SC Clarifies Section 59(2) of the Factories Act – Overtime includes HRA, TA and Other Allowances.
House Rent Allowance, Transport Allowance, Clothing and Washing Allowance and Samily Family Allowance.
Judgment dated 20.1.2026 of the Supreme Court in Civil Appeal NO.5185-5192 of 2016 of Union of India and others Vs. Heavy Vehicles Factory Employees Union and another
As observed by the High Court, the core of the controversy rested upon the interpretation of Section 59(2) of the Factories Act, 1948, which defined the “ordinary rate of wages” as basic wages plus “such allowances” as the worker for the time being is entitled to. The High Court has rightly opined that it is well-settled principle of statutory construction that the Legislature never wastes its words.
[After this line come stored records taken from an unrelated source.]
Relaxed point defects in Ca2HfO4 (Pbam)

Each is one defect in a periodic cell, named by the atoms that it adds and removes. Nearby atoms may have rearranged, and its site needn't be the most stable one. Unless it was free, the lattice is the bulk crystal's, which may come from another functional.

Cr in place of one Hf atom (Ca64CrHf31O128, charge -1, atomic moments summing to 2.7 μB), relaxed in r2SCAN:
224
Lattice="11.4187 -9.8473 0 11.4187 9.8473 0 0 -9.8473 13.0522" pbc="T T T"
Ca 11.804 -6.771 0.027
O 9.865 -5.369 0.004
O 7.278 -4.49 0.001
O 12.989 -4.481 0.003
Ca 11.041 -3.156 0
Ca 5.321 -3.143 0.002
Ca 16.746 -3.148 -0.001
Ca 8.188 -1.783 0
Ca 13.889 -1.775 0
Ca 19.606 -1.764 0.007
Ca 2.447 -1.733 0.027
O 21.556 -0.458 0.012
O 4.427 -0.437 0.003
O 10.128 -0.436 -0.001
O 12.709 0.436 -0.001
O 18.41 0.437 0.003
O 1.281 0.458 0.011
Ca 20.391 1.732 0.027
Ca 3.231 1.764 0.007
Ca 8.948 1.775 0
Ca 14.649 1.783 0.001
Ca 6.091 3.148 -0.001
Ca 17.517 3.143 0.002
Ca 11.796 3.157 0.001
O 9.848 4.482 0.003
O 15.56 4.49 0.002
O 12.972 5.369 0.005
Ca 11.033 6.771 0.027
Cr 11.418 -9.847 1.632
O 10.646 -8.007 1.632
O 7.784 -6.827 1.632
O 13.517 -6.813 1.632
Hf 8.574 -4.937 1.631
Hf 14.274 -4.919 1.632
O 3.635 -3.02 1.632
O 9.35 -3.033 1.631
O 15.059 -3.019 1.632
O 20.739 -3.034 1.632
O 6.498 -1.897 1.632
O 12.199 -1.897 1.632
O 17.903 -1.894 1.632
O 0.773 -1.84 1.632
Hf 5.718 0.001 1.632
Hf 11.419 0 1.632
Hf 17.12 -0.001 1.632
O 4.934 1.895 1.631
O 10.638 1.897 1.632
O 16.34 1.897 1.632
O 7.778 3.019 1.632
O 13.488 3.033 1.632
Hf 8.563 4.919 1.632
Hf 14.263 4.937 1.632
Ca 8.972 -8.114 3.236
Ca 11.805 -6.771 3.236
Ca 2.447 -1.732 3.237
Ca 11.033 6.772 3.236
O 10.138 -10.305 3.252
O 12.7 -9.389 3.252
Ca 14.65 -8.083 3.256
Ca 6.098 -6.704 3.262
Ca 17.51 -6.699 3.264
O 4.141 -5.357 3.262
O 9.865 -5.369 3.259
O 15.571 -5.351 3.266
O 7.278 -4.49 3.262
O 12.989 -4.482 3.261
O 18.685 -4.496 3.266
Ca 11.041 -3.156 3.262
Ca 5.321 -3.143 3.261
Ca 16.747 -3.148 3.264
Ca 8.188 -1.783 3.262
Ca 13.889 -1.775 3.264
Ca 19.607 -1.764 3.257
O 4.427 -0.436 3.26
O 10.128 -0.436 3.264
O 15.83 -0.434 3.266
O 7.008 0.434 3.265
O 12.709 0.436 3.264
O 18.41 0.437 3.26
Ca 8.949 1.775 3.263
Ca 14.649 1.783 3.263
Ca 11.796 3.156 3.263
O 9.848 4.482 3.261
O 12.972 5.369 3.259
Hf 11.419 -9.847 4.807
O 12.208 -11.742 4.896
O 10.63 -7.952 4.895
O 16.348 -7.953 4.894
O 7.783 -6.827 4.89
O 13.497 -6.821 4.892
O 19.201 -6.823 4.897
Hf 2.846 -4.909 4.889
Hf 8.573 -4.938 4.888
Hf 14.27 -4.924 4.89
Hf 19.986 -4.923 4.89
O 3.636 -3.02 4.89
O 9.349 -3.034 4.892
O 15.055 -3.024 4.897
O 20.759 -3.027 4.892
O 6.496 -1.897 4.894
O 12.2 -1.898 4.895
O 17.908 -1.894 4.894
Hf 5.712 -0.001 4.893
Hf 11.419 0 4.909
Hf 17.125 0.001 4.893
O 10.637 1.898 4.895
O 16.342 1.897 4.894
O 13.489 3.034 4.893
Ca 11.037 -12.987 6.516
Ca 8.186 -11.622 6.524
Ca 13.889 -11.613 6.518
O 10.125 -10.287 6.523
O 15.841 -10.284 6.525
O 6.996 -9.41 6.525
O 12.713 -9.408 6.523
Ca 8.949 -8.082 6.518
Ca 14.651 -8.073 6.524
Ca 6.092 -6.7 6.523
Ca 11.801 -6.708 6.516
Ca 17.511 -6.699 6.526
O 4.144 -5.356 6.522
O 9.858 -5.362 6.527
O 15.566 -5.358 6.528
O 21.273 -5.362 6.525
O 1.561 -4.485 6.528
O 7.275 -4.491 6.522
O 12.983 -4.485 6.526
O 18.691 -4.49 6.528
Ca 5.327 -3.148 6.523
Ca 11.037 -3.145 6.528
Ca 16.746 -3.148 6.526
Ca 8.186 -1.78 6.525
Ca 13.889 -1.773 6.528
O 10.127 -0.438 6.528
O 15.835 -0.436 6.527
O 7.002 0.436 6.527
O 12.711 0.438 6.528
Ca 8.949 1.773 6.528
Ca 14.651 1.779 6.525
Ca 11.8 3.145 6.528
Hf 11.419 -9.847 8.121
O 9.346 -12.877 8.157
O 6.493 -11.744 8.158
O 12.202 -11.746 8.156
Hf 5.709 -9.847 8.158
Hf 17.128 -9.847 8.158
O 4.926 -7.951 8.157
O 16.345 -7.951 8.158
O 10.636 -7.949 8.155
O 2.073 -6.817 8.158
O 7.78 -6.823 8.156
O 13.492 -6.817 8.158
O 19.199 -6.823 8.159
Hf 2.854 -4.92 8.157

Notably, when the statute provides for only two specific exclusions: bonus and wages for overtime work, in the absence of any formal rules governing the exclusion of other entitlements, the Executive cannot, through a mere Office Memorandum, read additional exclusions into the Act that the Legislature did not contemplate. The High Court further noted that the employees had been in receipt of overtime allowances calculated by including HRA, TA, SFA, etc., for a considerable duration. The sudden exclusion of these allowances via the Office Memorandum dated 26.06.2009, lacks legal authority and is contrary to the literal mandate of Section 59 of the 1948 Act.